Saturday, January 22, 2011

Coaching by instinct

The game plan is in Sev's head.

If you asked my coach, Bob Sevene, to write down our plan for qualifying for the 2012 Olympic marathon, I don't think he could do it. He coaches more by instinct, by what he sees when I run. He has a master plan in his head, but he's not afraid to make adjustments. He might not decide what a workout will be until that day. That tends to work with my personality. Sometimes I tease him that he is making it up on the fly, but I know that's not the case. I like to guess the workouts, and after 11 years I am getting pretty good at it. I know I'm in trouble when he starts writing down a workout — it's because the workout is going to be long.

With less than a year to go before the Olympic marathon trials, we still have some big decisions to make. Do I run in a spring marathon (I think so), do more track races to increase my speed?

In 2000 after the Olympic Trials (I had finished seventh in the 10K), my husband Jon and I did some re-evaluating. We needed someone who could think in four-year increments. Jon, who's from the Boston area, had worked with Sev in different training groups. I called Sev and told him we'd move to Boston to work with him.

It wound up being a little bit embarrassing because I didn't realize he had coached Joan Benoit Samuelson (the winner of the first women's Olympic marathon). Can you imagine?
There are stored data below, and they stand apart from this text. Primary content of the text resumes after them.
Al 0 7.012 20.752
Al 4.218 7.012 20.752
Ru 0 2.119 21.495
Ru -2.109 8.447 21.496
Ru 2.109 8.446 21.494
Al -2.11 3.623 21.781
Al 2.109 3.625 21.783
Al 0 9.952 21.781
Ru -4.218 4.906 22.243
Ru 0 4.906 22.243
Ru 4.219 4.906 22.243

A periodic cell (Al71Ru73, net moment 1.1 μB), relaxed in r2SCAN with the first 21 atoms held:
144
Lattice="6.328 6.328 0 -6.328 6.328 0 0 0 24.4298" pbc="T T T"
Al 0 2.816 0
Ru -2.109 4.213 0
Ru 2.109 4.213 0
Al -4.219 5.723 0
Al 0 5.723 0
Al 4.219 5.723 0
Al -2.109 9.144 0
Al 2.109 9.144 0
Ru 0 10.541 0
Ru -4.219 7.875 1.265
Ru 0 7.875 1.265
Ru 4.219 7.875 1.265
Al -2.109 6.27 1.67
Al 2.109 6.27 1.67
Al 0 12.598 1.67
Al -2.109 6.27 22.76
Al 2.109 6.27 22.76
Al 0 12.598 22.76
Ru -4.219 7.875 23.165
Ru 0 7.875 23.165
Ru 4.219 7.875 23.165
Ru -4.218 4.906 2.187
Ru 0 4.904 2.188
Ru 4.219 4.906 2.187
Al 0.001 9.95 2.649
Al -2.108 3.622 2.651
Al 2.109 3.622 2.651
Ru 0.001 2.116 2.941
Ru -2.11 8.445 2.94
Ru 2.113 8.445 2.939
Al -4.218 7.01 3.685
Al 0 7.009 3.678
Al 4.22 7.01 3.684
Ru -2.109 5.635 4.164
Ru 2.11 5.635 4.163
Ru 0 11.965 4.162
Al 0 4.189 4.646
Al -2.109 10.521 4.641
Al 2.11 10.521 4.641
Ru -2.107 2.816 5.092
Ru 2.107 2.816 5.092
Ru 0 9.143 5.085
Al 0 1.442 5.564
Al -2.109 7.772 5.553
Al 2.109 7.772 5.553
Ru -4.217 6.326 6.113
Ru 0 6.323 6.103
Ru 4.217 6.326 6.112
Al -2.107 4.88 6.662
Al 2.108 4.88 6.661
Al 0 11.209 6.653
Ru 0.001 3.511 7.13
Ru -2.111 9.838 7.111
Ru 2.112 9.838 7.111
Al -2.107 2.13 7.57
Al 2.108 2.13 7.57
Al 0.001 8.457 7.554
Ru 0 0.683 8.064
Ru -2.109 7.016 8.054
Ru 2.109 7.016 8.055
Al -4.219 5.636 8.543
Al 4.219 5.635 8.543
Al 0 5.655 8.534
Ru 0 10.51 9.248
Ru -2.121 4.209 9.28
Ru 2.119 4.209 9.279
Al -2.12 9.036 9.537
Al 2.119 9.036 9.538
Al -0.001 2.7 9.575
Ru -4.218 7.745 10.034
Ru 4.217 7.744 10.035
Ru 0 7.791 10.033
Al -2.103 6.392 10.542
Al 2.103 6.392 10.541
Al 0 0.015 10.568
Ru 0.003 4.795 10.939
Ru -4.246 4.758 10.964
Ru 4.249 4.757 10.964
Ru -0.001 2.111 12.217
Al -2.092 3.533 12.164
Al 2.091 3.531 12.165
Al -4.21 6.935 12.214
Al -0.001 6.946 12.2
Al 4.21 6.934 12.215
Ru -2.098 8.497 12.213
Ru 2.097 8.497 12.214
Ru 0 10.042 12.39
Ru -4.184 4.785 13.486
Ru 0 4.796 13.475
Ru 4.184 4.785 13.487
Al 0 0.021 13.875
Al -2.083 6.41 13.886
Al 2.083 6.41 13.886
Ru -4.211 7.755 14.394
Ru 0 7.817 14.358
Ru 4.211 7.754 14.395
Al 0 2.709 14.85
Al -2.108 9.051 14.89
Al 2.108 9.051 14.889
Ru -2.123 4.219 15.145
Ru 2.122 4.219 15.145
Ru 0 10.53 15.194
Al -4.225 5.654 15.899
Al 0 5.657 15.882
Al 4.224 5.654 15.9
Ru 0 0.699 16.368
Ru -2.101 7.025 16.369
Ru 2.1 7.026 16.368
Al -2.113 2.137 16.86
Al 2.112 2.138 16.86
Al -0.001 8.468 16.859
Ru -0.001 3.52 17.299
Ru -2.108 9.849 17.317
Ru 2.107 9.849 17.316
Al -2.109 4.888 17.766
Al 2.109 4.888 17.766
Al 0 11.227 17.794
Ru -4.213 6.335 18.323
Ru 0 6.333 18.318
Ru 4.213 6.335 18.323
Al 0 1.448 18.867
Al -2.109 7.779 18.872
Al 2.109 7.779 18.872
Ru -2.107 2.822 19.337
Ru 2.107 2.822 19.337
Ru 0.001 9.147 19.34
Al -0.001 4.198 19.781
Al -2.109 10.524 19.788
Al 2.109 10.525 19.788
Ru -2.11 5.639 20.266
Ru 2.108 5.639 20.266
Ru -0.001 11.971 20.272
Al -4.219 7.015 20.747
Al -0.001 7.012 20.747
Al 4.218 7.016 20.747
Ru 0 2.12 21.491
Ru -2.11 8.446 21.49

Fast forward to 2008, and we're planning my pregnancy. We decided to follow the European model and get pregnant as soon I could after the Olympics. The idea was to have Quin and then take a year to get back in shape. When Quin came a month early I thought I was going to be ahead of the plan. Boy, was I wrong. I learned you can't nurse your baby, go short on sleep and hope to train. I just wasn't recovering between training sessions. I don't think I was able to really start training seriously until Quin was eight months old. It was a tough time, but to be successful you have to be able to adjust to everything, from injuries to illnesses. Sev does that, he's there to make the decisions that will get me to the Olympics.

Considering I do every run alone, it 's nice to have him at my track workouts or following me on his bike when I hit the road. Some runners have long-distance relationships with their coaches.

They communicate online or on the telephone. But I think it's better to have the coach watching you run. You may have a workout on paper and you meet all your times, but the coach can't tell if you're struggling to meet those times or meeting them easily.

In a few weeks I'll be running in the national cross country championships in San Diego. The top six finishers qualify for the world championships. We will make some decisions after that.